The rising technical composition - labour /machine loadings are partial indicators of this - and so also the economies of scale it requires, finds a monetary reflection, the rising organic composition of capital. This then further allows an expression in a tendency for the rate of profit to fall when we relate it to the surplus value extracted in the process. This decline can only be inhibited by intensified efforts to increase the rate of exploitation on the one hand and to destroy, peacefully or otherwise, the capacity of the other competing private owners altogether, their infrastructure, so laying the ground for widening the markets that your own economies of scale require.
Simulataneously then, without really effective warfare between capitals, we have overproduction of commodities as products - to much output against existing markets - thus too much capital investment, too much money in the hands of capitalists which settles into hoards, provoking banks into inventive schemes to revive the respiratory system of capital..... until the margins are cut so fine that.... crash!!! All this of course against the constant increase in the rate of exploitation, the time it takes to reproduce the working masses employed by capital... the constant cheapening of their lives, as well as the abuse of nature per se.
The opponents of this nasty scenario - the prospect of an ever more brutal, continuous internecine warfare on a global scale - will of course rush forward with the claim that the organic composition doesn't rise, that science will save us by 'cheapening' constant capital... and all will be well if only reason can modify the various imbalances in the system... which is of course so very complicated!

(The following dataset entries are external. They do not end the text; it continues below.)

{"formula": "ErZn", "case": "(110) film, about 7 Å thick, with Lu for the outermost Er", "xc": "r2SCAN", "remark": "doubtful", "magnetic moment [μB/atom]": 0.55}
{"formula": "La2ScInO6", "sg": "P21/c", "xc": "PBEsol", "average volume per atom [Å3/atom]": 13.5}
{"formula": "BiMnMg14", "sg": "P-6m2", "xc": "HSE06", "density of states within about 0.4 eV of the Fermi energy [states/eV per atom]": 0.380, "spin polarisation near the Fermi level [%]": -13.49, "largest atomic spin magnetic moment [μB]": 4.648}
{"formula": "V3As2", "sg": "P4/m", "case": "Ga_As defect (8-fold site), site fraction 1/16", "xc": "r2SCAN", "remark": "doubtful", "ΔE_sub [eV]": 1.28}
{"formula": "Na6S2O9", "sg": "I4/mmm", "case": "Se substituting for O (6-fold site), 1 in 18", "xc": "PBEsol", "onset of the high-absorption region (α ≥ 10/μm) [eV]": 4.959, "optical reflectivity at a wavelength of 589 nm [%]": 6.418, "RI at 589 nm": 1.679, "k at 589 nm": 0.000, "RI at 193 nm": 1.785, "k at 193 nm": 0.247}
{"formula": "LiCsTeBr2Cl4", "sg": "C2", "xc": "BLYP+D3(BJ)", "average volume per atom [Å3/atom]": 33.3}
{"formula": "In2NAs", "sg": "Pmc21", "case": "neutral V_In defect (site 2 of 2), 32-atom host supercell", "xc": "optPBE-vdW", "density of states within about 0.4 eV of the Fermi energy [states/eV per atom]": 0.242}
{"formula": "W5Ta7", "sg": "Cmmm", "case": "Mo_W defect (next to 7 Ta and 7 W), site fraction 1/10", "xc": "BLYP", "density of states within about 0.4 eV of the Fermi energy [states/eV per atom]": 0.823}
{"formula": "Mo5W2Nb", "sg": "I4/mmm", "case": "neutral V_Nb defect, 32 atoms per supercell, pure elements as reference", "xc": "r2SCAN+D3(BJ)", "E_f [eV]": 4.48}
{"formula": "In3P2Sb", "sg": "Cm", "case": "Ga_In defect (site 1 of 6), site fraction 1/18", "xc": "MACE-MPA-0+D3(BJ) (machine-learned potential)", "ΔE_sub [eV]": -0.10}
{"formula": "Sc2Ba2O5", "sg": "Cm", "case": "N_O defect (4-fold site), site fraction 1/20", "xc": "GW (G₀W₀@r2SCAN)", "theoretical largest spacing between adjacent energy levels near the Fermi level [eV]": 2.291, "theoretical HOMO-LUMO gap [eV]": 2.291}
{"formula": "(100)-oriented AlGaZn2Ca surface", "sg": "I-4m2", "case": "8.1 Å thin film", "xc": "HSE06", "remark": "doubtful: it includes the strain energy of another functional's geometry", "surface energy σ [J m-2]": 0.99}
{"formula": "HfO2", "sg": "Pbcn", "xc": "r2SCAN+D3(BJ)", "average volume per atom [Å3/atom]": 12.2, "experimental value": "HfO2 (P21/c): volume = 11.53 Å³/atom (diffraction)"}
{"formula": "(11-20)-oriented Al5Ni surface", "sg": "P-3m1", "case": "5.6 Å thin film", "xc": "PBEsol", "surface energy σ [J m-2]": 1.28}
{"formula": "Ga6PAs5", "sg": "Pmm2", "case": "Ge substituting for Ga (site 3 of 4), 1 in 12", "xc": "r2SCAN", "cell parameter a [Å]": 3.996, "unit-cell parameter b [Å]": 12.06, "lattice parameter c [Å]": 5.637, "⟨d⟩ from the doped site to its 4 NNs [Å]": 2.500, "per-atom volume change ΔV/V_0 [%]": 1.464}
{"formula": "VSn", "sg": "P6/mmm", "xc": "PBEsol", "remark": "doubtful: the average over energy may be far from the value at the Fermi level itself, and can even change the other way", "density of states within about 0.2 eV of the Fermi energy [states/eV per atom]": 0.839}
{"formula": "CoAl5", "sg": "P-3m1", "case": "Ga substituting for Al (site 2 of 3), 1 in 20", "xc": "PBEsol+DMFT", "long-time d-shell moment in the paramagnet (maximum over sites) [μB]": 0.332, "maximum equal-time d-shell moment [μB]": 1.383}
{"formula": "Na2Te2O7", "sg": "Imma", "case": "Zn substituting for Na (site 1 of 2), 1 in 8", "xc": "r2SCAN", "ΔE_sub [eV]": 1.56}
{"formula": "(100)-oriented Al4RhIr3 surface", "sg": "I4/mmm", "case": "8.4 Å thin film", "xc": "r2SCAN", "mean distance to the closest neighbouring atom [Å]": 2.534, "slab thickness between the outermost nuclei [Å]": 6.528, "shortest interatomic distance [Å]": 2.492}
{"formula": "Au5YLa4", "sg": "P4/mmm", "xc": "PBEsol", "density of states within about 0.2 eV of the Fermi energy [states/eV per atom]": 0.888}
{"formula": "MoAlZrN3", "sg": "I4mm", "case": "S_N defect (next to 4 Al, 1 Mo and 1 Zr), 16.7% S doping", "xc": "r2SCAN", "density of states within about 0.4 eV of the Fermi energy [states/eV per atom]": 0.342}
{"formula": "Sn3Pd4LaBa2", "sg": "C222", "case": "Sr_Ba defect, site fraction 1/6", "xc": "optPBE-vdW", "density of states within about 0.4 eV of the Fermi energy [states/eV per atom]": 0.615}
{"formula": "Ti6Ga2N", "sg": "P4/mmm", "xc": "r2SCAN+SOC", "density of states within about 0.4 eV of the Fermi energy [states/eV per atom]": 0.996}
{"formula": "ordered KIn0.25Ga0.75S2", "sg": "P1", "xc": "HSE06", "remark": "doubtful: it includes the strain energy of another functional's geometry", "ΔH_mix relative to KInS2 (Pna21) and KGaS2 (Pna21) [meV/atom]": 1.858}
{"formula": "Pd2Pt4Nb", "case": "(110)-cut slab, slab thickness of about 11 Å, surface indexed in the ordered cell", "xc": "LDA", "work function φ [eV]": 5.30}
{"formula": "ordered Mg0.4Cd0.6S0.2Te0.8", "sg": "Cm", "case": "Sb_Mg defect, site fraction 1/6", "xc": "SOGGA", "remark": "doubtful: it includes the strain energy of another functional's geometry", "ΔE_sub [eV]": 3.10}
{"formula": "Au6PdMg2", "sg": "C2/m", "xc": "r2SCAN+SOC", "density of states within about 0.4 eV of the Fermi energy [states/eV per atom]": 0.285}
{"formula": "NiTeO4", "sg": "Imma", "case": "neutral Li_i defect, 24-atom host supercell", "xc": "SCAN0", "remark": "not the ground state; doubtful: the moment doesn't fit the electron count, so bands are partly filled on this k-mesh", "theoretical largest spacing between adjacent energy levels near the Fermi level [eV]": 1.836, "theoretical HOMO-LUMO gap [eV]": 0.000, "net spin magnetic moment per cell [μB]": 8.75, "largest atomic spin magnetic moment [μB]": 1.753}
{"formula": "cubic GaP", "xc": "HISS", "theoretical largest spacing between adjacent energy levels near the Fermi level [eV]": 2.568, "theoretical HOMO-LUMO gap [eV]": 2.568, "experimental value": "band gap = 2.26 eV (approximate)"}
{"formula": "GaCsCl3", "sg": "P-1", "xc": "SevenNet-l3i5 (machine-learned potential)", "K_0 [GPa]": 7}
{"formula": "(10-11)-oriented V6Ta7 surface", "sg": "R-3m", "case": "4.3 Å thin film", "xc": "PBEsol", "density of states within about 0.2 eV of the Fermi energy [states/eV per atom]": 1.572}
{"formula": "ordered Cd0.6Hg0.4S", "sg": "Imm2", "xc": "r2SCAN", "orientationally averaged effective hole mass (harmonic average) [m₀]": 0.244}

But constant capital as machinery is always being cheapened! The point is that as a mass of capital it has always to be counterposed to a smaller relative value of variable capital, otherwise profits will decline even more dramatically.
'Fundamentally' capitalism systematically produces crises as a result of its 'nature'.
Paul
----- Original Message -----
From: Paula
To: Outline on Political Economy mailing list
Sent: Sunday, November 16, 2008 7:01 AM
Subject: Re: [OPE] Marxist theory of crisis
Thanks, Paul B. and David. Do you think the present crisis is also fundamentally due to the long-run tendency of the rate of profit to fall?